An emphatic response to Roland’s radical remix of GM monotony abruptly materialised in the form of XG , known as “Extended General Midi” and in an effort to extinguish its rival’s three year head start, the enhancements bestowed upon its earliest adopter were greater proportion and scope.

The MU-80’s orchestra comprised 729 pieces, from which the maestro could command a up to of 64 aspiring soloists at once, armed with an amalgam of 32 unique instruments with which to tout their talents. That is truly the last voices, tones and parts analogy I’m prepared to dredge up in this or any future article!

By the time the MU2000 emerged, appropriately at the turn of the millennium, the vocal variety had grown to 1396, delectable drum kits totalled 47. Polyphonic powers had evolved to 128 and multitimbral might to 64.  A band approaching the opulence of that commanded by the SC-8850 but with and a brace of digital credentials the latter lacked, as well as native sequencing and sampling abilities.

Proficient from the outset in the practices of General Midi and General Midi 2*, a firmware update, partially licensed by Roland, supplanted the unit’s “TG300B” mode with an official GS instrument map, widely considered as authentic as any and claimed by some to outsing  a genuine SC-55.  The upgrade also welcomed an influx of new effects and was copious enough for Yamaha to re-christen its flagship as the MU-2000 “EX” when still in production.  Factory models flaunting the revised name are extremely rare.

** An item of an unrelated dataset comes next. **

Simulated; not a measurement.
{"formula": "Ba2Ga2O5", "space_group": "Imma", "property": "effective masses", "method": {"name": "r²SCAN without spin–orbit coupling or phonons, as the bare bands' conductivity masses, averaged over each edge's carriers at 300 K", "program": "The DFT code and BoltzTraP2 26.3.1", "known_error": "In our tests against HSE06 with spin–orbit coupling, r²SCAN's mean masses were 8% off for the electrons of 12 semiconductors and 13% off for the holes of nine, which were mostly too light."}, "notes": ["A carrier's mass is the harmonic mean over directions.", "The distance to the next band is the least at one k-point, among the states within 0.1 eV of the edge.", "Values are capped at 50 mₑ. A heavier mass is only rough, and the interpolation's noise can make it far too light.", "Coordinates of k are in the reciprocal axes of the conventional cell.", "The remaining notes are on the crystal's structure and ground state.", "The gap in r²SCAN is typically 20 to 30% too narrow, by our tests."], "caution": "The crystal's structure or ground state is in some doubt; see the notes after the results.", "values": {"electron_mass_mₑ": 0.25, "electron_masses_by_direction_mₑ": {"along b": 0.23, "along c": 0.26, "along a": 0.27}, "electron_density_of_states_mass_mₑ": 0.24, "effective_density_of_conduction_states_at_300_K_per_cm3": 3e+18, "conduction_bottom_at": "Γ", "distance_to_the_next_conduction_band_eV": 2.6, "hole_mass_mₑ": 2.0, "hole_masses_by_direction_mₑ": {"along a": 0.71, "along c": 9.9, "along b": "over 50"}, "hole_density_of_states_mass_mₑ": 5.8, "effective_density_of_valence_states_at_300_K_per_cm3": 3.5e+20, "valence_top_at": "zone-boundary point k = (0, 1, 0)", "distance_to_the_next_valence_band_eV": 0.0}, "structure": {"cell": {"a": 5.769, "b": 15.347, "c": 5.87}, "sites": [["Ba", "8h", 0, 0.1176, 0.5007], ["Ga", "4a", 0, 0, 0], ["Ga", "4e", 0, 0.25, 0.0579], ["O", "4c", 0.25, 0.25, 0.25], ["O", "8g", 0.25, 0.0073, 0.25], ["O", "8h", 0, 0.1392, 0.9424]], "relaxed_in": "r²SCAN", "starting_structure": "a guess, made by putting other elements into another crystal's structure, and relaxing or resizing it with learned potentials"}, "ground_state": {"method": "r²SCAN", "program": "dft", "energy_above_hull_meV_per_atom": 100, "magnetic_order": "none"}, "notes_on_the_results": {"notes": ["The valence band comes within 0.02 eV of its top at Γ too.", "Holes, whose edge lies at the zone-boundary point k = (0, 1, 0): 0.71 mₑ along a, 9.92 along c and 490 along b, with a harmonic mean of 1.98. Their band comes within 0.02 eV of that edge at Γ, where the gap counts as direct. Their density-of-states mass, with all bands and valleys, is 5.77 mₑ. At the edge's own wavevector, the next band lies 0.24 eV lower. Among the states within 0.1 eV of the edge, that vertical distance falls to zero.", "The remaining notes are on the crystal's structure and ground state.", "Learned potentials relaxed some other structures of this formula and put them higher, and DFT didn't calculate them, so one may still be lower."]}, "run_times": {"this_property": ["r²SCAN single point with band energies (18 atoms, 32 k-points, bands at 40 k-points): 16 s on 4 vCPUs (AMD EPYC).", "r²SCAN single point with band energies, 5 runs (18 atoms, 32 k-points): from 10 s (bands at 84 k-points) to 21 s (bands at 252 k-points) on 16 vCPUs (AMD EPYC), summing to 76 s.", "BoltzTraP2, band interpolation and Boltzmann transport (18 atoms, 6 bands, 542 irreducible k-points): 14 s on 4 vCPUs (Intel Xeon).", "Together these used 22 vCPU-minutes."]}}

Shortly after boxes ceased rolling off the line, the firmware became available to the public, though the procedure for its implementation proved perilously complicated, could only be executed under specific operating systems, in multiple stages, using several applications and most importantly, carried a high risk of terminal damage to the relevant EEPROMS.  Needless to say, I was mindful to verify its presence prior to purchase.

The built in sampler provided 4mb of storage space, 48 seconds of total recording time and 512 spaces for user customised patches.  

The MU’s portfolio of effects is, in quantitative terms, the most staggering of all the synths adoring my shelves.  A high quality 5 band EQ is joined by 18 reverb and 20 chorus colourations of a relatively common breed, which are accompanied by jaw dropping stash of “variation” algorithms and 4 extended families of insertion tweaks, each bursting at the staves with an astonishing coda of 97 pre-sets, riddled with rotarys, flangers, panners, phasers, EQ’s, pitch shifters, amplifiers, isolators, vocal suppressors, compressors and three way combinations of those mentioned and dozens more. 

Like our three aforementioned heroes of electric harmonics, multiple effects were enforceable on a per part basis.  Reverb and Chorus presets could be ascribed to serve any quota of parts and their levels independently governed.  

Variation algorithms could either be globally delegated in the same fashion or directed to individual parts depending on a special setting accessible via the “effects” menu.  “Insert” mode engaged part specific operation, whereby the selected effect was consigned to single parts at a fixed level, while “system” mode ensured the effect could be administered to a sole or multiple part(s) in exclusively variable quantities.  

Insertion effects were also allotted in fixed amounts and to one part at a time while a quartet could be freely assembled and designated according to taste.  Four to four parts, a combination of three to one part, one to another, two pairs to two parts and finally a subtle or sensational collage of all four to a lone and lucky part.  For those who haven’t kept count, that’s a Fantom and SD-90 beating chain of seven simultaneous effects. 

Standalone mode, as with so many romplers of the era, was activated by a rear mounted switch that facilitated additional “PC-2” and “MAC” operating states, none of which necessitated a reboot to apply.

Ten universally praised plug-in boards from Yamaha’s “PLG-100” and PLG-150 series were all readily welcomed by the 2000, with room for three lodgers at once, each supplementing their hosts polyphony with their own fully serviceable stash of samples.